Insight

ECJ interprets financial collateral on bank accounts

June 07, 2017


In November 2016 the European Court of Justice (ECJ) issued a preliminary ruling on the interpretation of the Financial Collateral Arrangements Directive (the FCA Directive).

In that ruling (which is the first ECJ ruling on the FCA Directive) the ECJ held inter alia that the requirement under the FCA Directive that the collateral must be “in the possession” or “under the control” of the collateral taker means that the collateral taker must have not only practical control over the account, but also the right to prevent the withdrawal of cash by the collateral provider in so far as is necessary to guarantee the relevant obligations.

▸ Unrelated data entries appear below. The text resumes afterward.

We ran PET-OMat-S (machine-learned potential) on Na2AlI3 [Immm] and found that its cell volume per atom is 35.8 Å3/atom.
When tetragonal AlP (aluminum phosphide) [P4$_2$/mnm] (biaxially strained by -3% in the (100) plane) is calculated with RS-DDH, the calculated electronic band gap is 2.53 eV. Experiment gives unstrained AlP (F-43m) a band gap of 2.45 eV (300 K, indirect).
We ran DFT (PBEsol) on monoclinic CsRbLi$_4$Cl$_6$ [C2/m] and found that its average electronic part of the relative permittivity is 2.769 and its long-wavelength index of refraction (isotropic average) is 1.664.
When Be2Zn3CdSe2Te4 [C2] is calculated with PET-OMat-S (machine-learned potential) (remark: without LO-TO splitting), the highest optical phonon frequency at Γ is 451 cm⁻¹.
When orthorhombic In$_2$PAs [Pmn2$_1$] is calculated with DFT (PBEsol), the cell volume per atom is 26.7 Å3/atom.
When monoclinic Ag$_2$Ga$_2$S$_3$Te [C2] (ε$_{biax}$ = +1.5% in the (010) plane, all other strains zero) is calculated with revPBE0, the calculated electronic band gap is 2.55 eV.
When orthorhombic Mg$_2$PdGa$_3$ [Pmm2] is calculated with PET-OMat-S (machine-learned potential), the formation energy is -0.34 eV/atom.
When triclinic BaAl$_2$SiSe$_6$ [P1] (ε$_{biax}$ = +2.4% in the (010) plane, all other strains zero) is calculated with evGW0@PBEsol, the calculated electronic band gap is 3.90 eV.
We ran r²SCAN+D3(BJ)-ATM on tetragonal FrGaO$_2$ [I-42d] (biaxially strained by -1.2% in the (001) plane) and found that its cell volume per atom is 18.2 Å3/atom.
When Mn3GaN [P4/mmm] is calculated with HSE06 hybrid DFT (remark: not the ground state), the calculated electronic band gap is 0.00 eV.
We ran MACE-MPA-0+D3(BJ) (machine-learned potential) on orthorhombic Au$_2$SiS$_3$ [Cmc2$_1$] (remark: doubtful: it relaxed to a cell whose proportions differ from the given one's by over 8%; without LO-TO splitting) and found that its highest optical phonon frequency at Γ is 488 cm⁻¹.
We ran HSE12 on rhombohedral Pd$_2$CuSn$_4$ [R-3m] and found that its calculated electronic band gap is 0.00 eV.
We ran r2SCAN meta-GGA on orthorhombic BaCaBi$_2$O$_4$I$_2$ [Amm2] (biaxially strained by +3% in the (001) plane) and found that its calculated minimum direct band gap is 3.454 eV.
When tetragonal ZrTiAg [I4mm] (-1% strain applied along the [100] axis) is calculated with PET-OMat-S (machine-learned potential), the cell volume per atom is 19.3 Å3/atom.
When monoclinic Mg$_2$CdZnSe$_4$ [Cm] is calculated with PBEsol+D3(BJ), the calculated electronic band gap is 1.43 eV.
We ran HSE06 hybrid DFT on tetragonal MgZn$_4$Te$_5$ [I-4m2] and found that its B$_0$ is 45 GPa.
When ZnSiAs2 [R3m] (-2% biaxial strain in the (11-20) plane) is calculated with r2SCAN meta-GGA, the length of lattice vector c is 18.89 Å, the density ρ is 4.751 g/cm3, the ⟨d$_{NN}$⟩ is 2.334 Å, the minimum first-shell distance around Si is 2.268 Å, the maximum first-shell bond length around silicon is 2.484 Å and the strain along the (11-20) plane normal is 1.641 %. As measured, unstrained ZnSiAs2 (chalcopyrite, I-42d) has a density of 4.7 g/cm³.
When monoclinic SrGeNb$_2$O$_8$ [C2/m] (ε$_{biax}$ = -3% in the (001) plane, all other strains zero) is calculated with HSE06 hybrid DFT (remark: without LO-TO splitting), the highest optical phonon frequency at Γ is 947 cm⁻¹.
When cubic La$_3$SnO [Pm-3m] (biaxially strained by +1.6% in the (001) plane) is calculated with DFT-LDA, the lowest zone-center optical phonon frequency (negative if imaginary) is 89.10 cm⁻¹.
We ran r2SCAN meta-GGA on orthorhombic zinc silicon nitride (biaxially strained by +1% in the (001) plane) and found that its a-axis length is 5.287 Å, its b-axis lattice constant is 6.316 Å, its length of lattice vector c is 4.999 Å, its density ρ is 4.834 g/cm3, its ⟨d$_{NN}$⟩ is 1.821 Å and its minimum first-shell distance around Zn is 2.044 Å. Measurements on ZnSiN2 (Pna21) find a = 5.246, b = 6.28, c = 5.022 Å (powder XRD, on the paper's own axes).
We ran r2SCAN meta-GGA on NiCuAs [F-43m] and found that its formation energy is -0.09 eV/atom.
When orthorhombic FeRuSi$_8$ [Cmmm] is calculated with r2SCAN meta-GGA (remark: without LO-TO splitting), the highest optical phonon frequency at Γ is 467 cm⁻¹.
When full-Heusler NbFe2Al [Fm-3m] (-2% biaxial strain in the (110) plane) is calculated with HSE06 hybrid DFT, the density ρ is 7.933 g/cm3, the ⟨d$_{NN}$⟩ is 2.480 Å, the minimum first-shell distance around Nb is 2.482 Å, the maximum first-shell bond length around niobium is 2.531 Å and the strain along the (110) plane normal is 1.048 %.
We ran r2SCAN meta-GGA on tetragonal Ta$_2$W$_5$ [I4/mmm] and found that its density of states within about 0.2 eV of the Fermi energy is 0.379 states/eV per atom.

What that means for lenders who want to take a financial collateral over a bank account is that the lenders should have a contractual right (enforceable also against the bank where the account is held) to limit withdrawal of funds from the account, if such withdrawal is contrary to the contractual restrictions in the financial collateral agreement. The account bank should also agree not to allow withdrawals without consent of the collateral taker. Without this there is a significant risk that the financial collateral will be void or unenforceable.

In addition the ECJ ruling makes it clear that, although the financial collateral is generally “insolvency-safe” (i.e. the ability of the collateral taker to enforce the financial collateral by withdrawing cash from the account despite the commencement of insolvency proceedings in respect of the collateral provider) it does not protect any cash that was transferred to the account after the commencement of the insolvency proceedings of the collateral provider. So the financial collateral applies only to the cash which was in the account prior to the commencement of the insolvency proceedings of the collateral provider (and at the latest on the day of commencement of the insolvency proceedings if the collateral taker was not aware and could not have been aware of such commencement).

Further the ECJ ruling confirms that the obligations secured by the collateral may consist of or include future obligations, including obligations arising under a master agreement or similar arrangement or obligations of a specified class or kind arising from time to time.

What this means for borrowers is that when they give financial collateral for a debt they should make sure that the financial collateral secures also any potential future refinancing of the debt. This would save them the costs of creating new financial collateral over the same assets for a refinancing of the original debt.